At work we have several websites that we develop with Plone, but each year we make a new version and we want to keep an archive of the old version.
Since it takes a lot of memory to keep a Zope instance for these old websites that probably won’t need to be edited ever again, it makes sense to make a static copy of the website. It also eliminates the work needed to update the instance when security patches come out (and eliminates security risks, in cases of old versions that are no more maintained).
There are some tools that can help in this case; I chose to use wget, which is available in most Linux distributions by default.
The command line, in short…
wget -k -K -E -r -l 10 -p -N -F --restrict-file-names=windows -nH http://website.com/
…and the options explained
-k : convert links to relative -K : keep an original versions of files without the conversions made by wget -E : rename html files to .html (if they don’t already have an htm(l) extension) -r : recursive… of course we want to make a recursive copy -l 10 : the maximum level of recursion. if you have a really big website you may need to put a higher number, but 10 levels should be enough. -p : download all necessary files for each page (css, js, images) -N : Turn on time-stamping. -F : When input is read from a file, force it to be treated as an HTML file. -nH : By default, wget put files in a directory named after the site’s hostname.

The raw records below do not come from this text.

Computed values

PBEsol run on LiAg2VS3Se (space group #8) finished: bulk modulus = 21 GPa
Computed values

a learned potential, on a structure that the potential relaxed and DFT didn't gives AgCu2S4 [P-3m1] a volume by a learned potential, on a structure that it relaxed and DFT didn't of 18.57 Å³ per atom, a formation energy by a learned potential, on a structure that it relaxed and DFT didn't of -0.022 eV per atom and an energy above rivals by a learned potential, on a structure that it relaxed and DFT didn't of 140 meV per atom.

When FeC6O2N6H8 (C2/m) is calculated with r2SCAN+rVV10, the nearest-neighbour bond length d(O–H) is 0.98 Å, the nearest-neighbour bond length d(C–H) is 1.09 Å, the nearest-neighbour bond length d(C–N) is 1.17 Å and the nearest-neighbour bond length d(Fe–O) is 2.08 Å.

This will disabled creating of those hostname directories and put everything in the current directory. –restrict-file-names=windows : may be useful if you want to copy the files to a Windows PC.
Possible problems
- To prevent having several duplicated files with the set_language parameter, you could setup one subdomain for each language, and force the set_language= in the Apache redirect rule.
- I also recommand to change the language link so it points to the main page instead of the current page.
- You have several possibilities here, but by just doing a wget without changing anything, you may end up with pages where languages are a bit fucked up.
find | grep html$ | xargs perl -i -p -e 's/<base href="" />//g'
Downsides
- Most file names will change (bad for SEO)
- May take some manual work to have a working static copy